[EXTRACT PROVIDED]
------------

Like many other side-channel attacks, electromagnetic attacks are dependent on the specific implementation of the cryptographic protocol and not on the algorithm itself. Electromagnetic attacks are often done in conjunction with other side-channel attacks, like power analysis attacks.
All electronic devices emit electromagnetic radiation. Because every wire that carries current creates a magnetic field, electronic devices create some small magnetic fields when in use. These magnetic fields can unintentionally reveal information about the operation of a device if not properly designed. Because all electronic devices are affected by this phenomenon, the term ‘device’ can refer to anything from a desktop computer, to mobile phone, to a smart card.
Electromagnetic waves are a type of wave that originate from charged particles, are characterized by varying wavelength and are categorized along the electromagnetic spectrum. Any device that uses electricity will emit electromagnetic radiation due to the magnetic field created by charged particles moving along a medium. For example, radio waves are emitted by electricity moving along a radio transmitter, or even from a satellite.
In the case of electromagnetic side-channel attacks, attackers are often looking at electromagnetic radiation emitted by computing devices, which are made up of circuits. Electronic circuits consist of semiconducting materials upon which billions of transistors are placed. When a computer performs computations, such as encryption, electricity running through the transistors create a magnetic field and electromagnetic waves are emitted.
Electromagnetic waves can be captured using an induction coil and an analog to digital converter can then sample the waves at a given clock rate and convert the trace to a digital signal to be further processed by computer.
The electronic device performing the computations is synced with a clock that is running at frequencies on the order of mega-hertz (MHz) to giga-hertz (GHz). However, due to hardware pipelining, and complexity of some instructions, some operations take multiple clock cycles to complete. Therefore, it is not always necessary to sample the signal at such a high clock rate. It is often possible to get information on all or most of the operations while sampling on the order of kilo-hertz (kHz). Different devices leak information at different frequencies. For example, Intel’s Atom processor will leak keys during RSA and AES encryption at frequencies between 50 MHz and 85 MHz. Android version 4.4’s Bouncy Castle library implementation of ECDSA is vulnerable to key extraction side channel attacks around the 50 kHz range.

------------

[PROBLEM] According to the text on electromagnetic attacks, between which frequencies will Intel's Atom processor leak keys during RSA and AES encryption?

[DATA SHOWN]
------------

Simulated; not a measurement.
{"formula": "NaLuS2", "space_group": "R-3m", "property": "Seebeck coefficient against doping and temperature", "of": {"carriers": "holes"}, "method": {"name": "Boltzmann equation at a constant relaxation time, on HSE06's bands with spin–orbit coupling, as our own script fitted them to its levels and r²SCAN's", "program": "The DFT code and BoltzTraP2 26.3.1", "known_error": "In our only tests with gaps over 1 eV in r²SCAN, on three oxides and TiCoSb, whose gaps reach 2.2 eV, it fell short of all 14 measured coefficients, typically by a third."}, "notes": ["BoltzTraP2 interpolated the bands from 276 k-points that symmetry leaves distinct, and misses further points near the edges by about 1 meV.", "Each mass is that of one parabolic band with as many holes and the same conductivity or Seebeck coefficient.", "The values without an axis are for grains of all orientations side by side.", "While one sign of carrier conducts, the coefficient depends on how the relaxation time changes with energy, and not on its length. The second set of values has scattering in proportion to the density of states, which in doped crystals missed measurements by more, nearly always falling short, and sometimes had the wrong sign.", "Doping only moves the Fermi level in the static crystal's bands, which is crude at 10²¹ per cm³. Phonon drag and polarons are left out, and whether the crystal can be so doped or so heated isn't calculated.", "The remaining notes are on the crystal's structure and ground state.", "The gap in r²SCAN is typically 20 to 30% too narrow, by our tests."], "structure": {"cell": {"a": 3.886, "c": 19.825}, "sites": [["Na", "3a", 0, 0, 0], ["Lu", "3b", 0, 0, 0.5], ["S", "6c", 0, 0, 0.2414]], "relaxed_in": "r²SCAN", "starting_structure": "a measured one from the Crystallography Open Database"}, "values": {"net_doping_per_cm3": [1e+18, 1e+19, 1e+20, 1e+21], "seebeck_coefficient_microvolt_per_K": {"300 K": [488, 295, 140, 67], "600 K": [629, 432, 250, 119], "900 K": [711, 513, 322, 158]}, "seebeck_coefficient_with_scattering_by_density_of_states_microvolt_per_K": {"300 K": [404, 213, 58, 30], "600 K": [520, 324, 144, 58], "900 K": [600, 402, 214, 88]}, "seebeck_coefficient_by_axis_microvolt_per_K": {"a": {"300 K": [487, 294, 139, 61], "600 K": [624, 427, 244, 112], "900 K": [704, 506, 314, 153]}, "c": {"300 K": [498, 306, 157, 106], "600 K": [691, 495, 315, 159], "900 K": [771, 573, 379, 190]}}, "conductivity_over_relaxation_time_1e18_per_ohm_m_s": {"300 K": [0.037, 0.36, 3.1, 22], "600 K": [0.028, 0.28, 2.6, 22], "900 K": [0.024, 0.24, 2.3, 21]}, "conductivity_over_relaxation_time_by_axis_1e18_per_ohm_m_s": {"a": {"300 K": [0.052, 0.51, 4.3, 28], "600 K": [0.039, 0.38, 3.6, 28], "900 K": [0.032, 0.32, 3.1, 27]}, "c": {"300 K": [0.0066, 0.065, 0.57, 8.1], "600 K": [0.0066, 0.066, 0.67, 8.7], "900 K": [0.0077, 0.077, 0.78, 9.0]}}, "fermi_level_below_the_valence_band_top_eV": {"300 K": [-0.08, -0.02, 0.07, 0.22], "600 K": [-0.23, -0.11, 0.02, 0.2], "900 K": [-0.42, -0.24, -0.06, 0.18]}, "conductivity_mass_in_electron_masses": {"300 K": [0.76, 0.78, 0.92, 1.3], "600 K": [1.0, 1.0, 1.1, 1.3], "900 K": [1.2, 1.2, 1.2, 1.4]}, "seebeck_mass_in_electron_masses": {"300 K": [0.96, 0.98, 1.2, 2.3], "600 K": [1.4, 1.4, 1.6, 2.2], "900 K": [1.8, 1.8, 1.9, 2.2]}, "highest_power_factor_over_relaxation_time_1e10_W_per_m_K2_s": {"300 K": 9.7, "600 K": 30, "900 K": 52}, "doping_at_that_power_factor_per_cm3": {"300 K": 1e+21, "600 K": 1e+21, "900 K": 1e+21}, "seebeck_coefficient_at_that_power_factor_microvolt_per_K": {"300 K": 67, "600 K": 119, "900 K": 158}, "with_a_coefficient_of_at_least_100_microvolt_per_K": {"highest_power_factor_over_relaxation_time_1e10_W_per_m_K2_s": {"300 K": 7.3}, "doping_at_that_power_factor_per_cm3": {"300 K": 3e+20}, "seebeck_coefficient_at_that_power_factor_microvolt_per_K": {"300 K": 101}}, "gap_of_these_bands_eV": 3.21}, "ground_state": {"method": "r²SCAN", "program": "dft", "energy_above_hull_meV_per_atom": 0, "magnetic_order": "none"}, "notes_on_the_results": {"notes": ["The bands are r²SCAN's, corrected by a fit to HSE06's own levels at 58 k-points. Near the edges the fit misses a point that is left out of it by about 4 meV, on average.", "The bands have a gap of 3.21 eV, against a gap of 2.63 eV in r²SCAN with spin–orbit coupling.", "Within 0.3 eV of their top, the valence bands have maxima at Γ (one valley) and at Γ (one valley, 0.10 eV lower).", "The highest power factor is sought among the dopings of 10¹⁷ to 10²¹ per cm³ that give the coefficient the carriers' own sign, and leave the Fermi level within 0.5 eV of the gap. At 300, 600 and 900 K it is still rising at one of those limits. At 300 K its coefficient is under 100 μV/K in size, so the carriers' own conduction of heat would leave a poor thermoelectric."]}, "run_times": {"this_property": ["r²SCAN+SOC single point with band energies, 5 runs (4 atoms, 108 k-points): from 5 s (bands at 10 k-points) to 21 s (bands at 75 k-points) on 4 vCPUs, summing to 66 s.", "r²SCAN+SOC single point with band energies (4 atoms, 108 k-points, bands at 149 k-points): 11 s on 16 vCPUs (AMD EPYC).", "Gaussian-process model of a hybrid's correction to the bands, 3 runs: 1 to 2 s each on 4 vCPUs (AMD EPYC), summing to 5 s.", "HSE06+SOC single point with band energies, 2 runs (4 atoms, 64 k-points, light settings): 32 s (bands at 28 k-points) and 38 s (bands at 20 k-points) on 16 vCPUs (AMD EPYC).", "BoltzTraP2, band interpolation and Boltzmann transport (4 atoms, 4 bands, 276 irreducible k-points): 8 s on 4 vCPUs (AMD EPYC).", "BoltzTraP2, band interpolation and search for valleys (4 atoms, 4 bands, 276 irreducible k-points): 5 s on 4 vCPUs (AMD EPYC).", "Together these used 27 vCPU-minutes."]}}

------------

[EXERCISE RESULT] Between 50 MHz and 85 MHz.